▶ **EXERCISES TO COMPLETE**
a) Decide whether each statement agrees with the text on witchcraft as felony below, answering yes or no and quoting its deciding words exactly.
(i) Taking up a dead body for witchcraft is felony only if the body is actually used in it.
(ii) Accessories after may be part of this felony.
(iii) Convicted and attainted offenders keep the benefit of clergy.
b) Using the text on witchcraft as felony, give a short answer to each of these.
(i) By whose names is the Devil said to be invoked?
(ii) To which clause alone do the words "killed, destroied, wasted, consumed, pined, or lamed, &c." have reference?
(iii) What is the statute of 8 H.6 for?

▶ **SOURCE DOCUMENT**
• • •

Here the Devill by the holy, and powerfull names of Almighty God is invoked (as hath been said): and this invocation, or conjuration, of a wicked Spirit is felony without any other act or thing, save only the apparition of the spirit. See W.1. cap 1. in the Oath of the Champion, &c.
¶ 2. Or shall consult, covenant with, entertaine, employ, feed, or reward, any evill or wicked Spirit, to, or for any intent or purpose.
By this branch, if any consult, &c. (howsoever the wicked spirit appeareth and commeth) these actions (here mentioned) with or to that wicked spirit, to or for any intent or purpose, is felony without any other act or thing.
¶ 3. Or take up any dead man, woman, or childe, out of his, her, or their grave, or any other place where the dead body resteth, or the skin, bone, or any part of a dead person, to be imployed or used in any manner of Witchcraft, Sorcery, Charme, or Inchantment.
Albeit the offender that commits these barbarous, and inhumane dealingswith the bodies of the dead, do not actually imploy or use them in witchcraft, sorcery, charme, or inchantment: yet if he did them of purpose to use therein, it is felony, for the words of this branch be, [to be imployed or used in any matter of witchcraft, &c.]
¶ 4. Or shall use, practice, or exercise any Witchcraft, Inchantment, Charme or Sorcery, whereby any person shall be killed, destroyed, wasted, consumed, pined, or lamed, in his, or her bodie, or any part thereof.
By this branch, no other witchcraft, inchantment, charme, or sorcery (then is before specified) is felony, unlesse by means thereof some person be killed, destroied, wasted, consumed, pined, or lamed, &c. Which words have reference only to this last generall clause.
¶ 5. That then every such offender or offenders, their aiders, abetters, and counsellors, being of any the said offences duly and lawfully convicted, and attainted, shall suffer paines of death, as a felon, or felons, and shall lose the priviledge, and benefit of Clergie and sanctuary.
Albeit accessories before be here specially named, yet accessories after may be of this felony, as afterwards is said upon the statute of 3 H.7. for taking away of women, and upon the statute of 8 H.6 for stealing of Records.

• • •

▶ **PROVIDED INFORMATION**
tetragonal FeRhAl₂ (P4/mmm), (110) surface, film 8.2 angstroms in thickness / DFT-r2SCAN / net magnetic moment μ 0.6 μB/atom
tetragonal MgMnPd₆ (I4mm), neutral Mn_Mg defect, supercell size: 32 atoms / HSE12s / max. atomic spin moment ms 4.604 μB
Ba4Ta2O9 (P63/m) / MS0 / computed largest energy gap near the Fermi level 4.507 eV / computed occupied-unoccupied gap 4.507 eV
MgAg₃Zn₃, thin (0001)-oriented layer, ~9 Å thick, indexed on the ordered crystal's axes / DFT-HSE06 / DOS within ~0.2 eV of EF 0.349 states/eV per atom
orthorhombic CuNiIrS₄ (Imma) / DFT-PBEsol / DOS within ~0.4 eV of EF 0.510 states/eV per atom
Ca₂AlF₈, thin (100)-oriented layer, ~13 Å thick, indexed on the ordered crystal's axes / DFT-PBEsol / vacuum work function 7.5 eV
orthorhombic La₂CoIn (Cmcm) / PET-OMat-S (machine-learned potential) / K0 41 GPa
tetragonal TaNb₅W₂ (I4/mmm), (100) surface, film 11.4 angstroms in thickness / WC / DOS within ~0.2 eV of EF 1.046 states/eV per atom
orthorhombic CrRu₃ (Pmmn), (001) surface, film 4.6 angstroms in thickness / DFT-HSE06 (remark: doubtful: it includes the strain energy of another functional's geometry) / γ_surf 2.8 J/m^2
Zr3S2 (Fmmm) / DFT-r2SCAN / computed energy band gap 0.0 eV
V5Se2S2 (C2/m) / PET-OMat-S (machine-learned potential) / atomic volume 15 Å³ per atom
rhombohedral LaCuO₃ (R-3c) / LDA+U / atomic volume 11 Å³ per atom; vs experimental value: volume 11.54 Å³/atom (diffraction)
rhombohedral Nb₂CSb (R-3m) / PET-MAD-S 1.6 (machine-learned potential) / atomic volume 16 Å³ per atom
tetragonal Zr₂NbAu (P4/mmm) / DFT-PBEsol / Debye temperature (elastic) 254.6 K
trigonal IrSF (P3m1), 2D sheet, layer count 2 / MS2 / computed minimum direct energy gap 1.760 eV
tetragonal CoAl₂ (P4/mmm), Zn_Al defect, 1 out of 16 / DFT (LDA) (remark: doubtful: it includes the strain energy of another functional's geometry) / substitutional energy 0.4 eV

• • •

▶ **YOUR RESPONSES**
a)
(i) No: "yet if he did them of purpose to use therein, it is felony"
(ii) Yes: "yet accessories after may be of this felony"
(iii) No: "shall lose the priviledge, and benefit of Clergie and sanctuary"

b)
(i) The holy and powerful names of Almighty God.
(ii) The last general clause.
(iii) Stealing of records.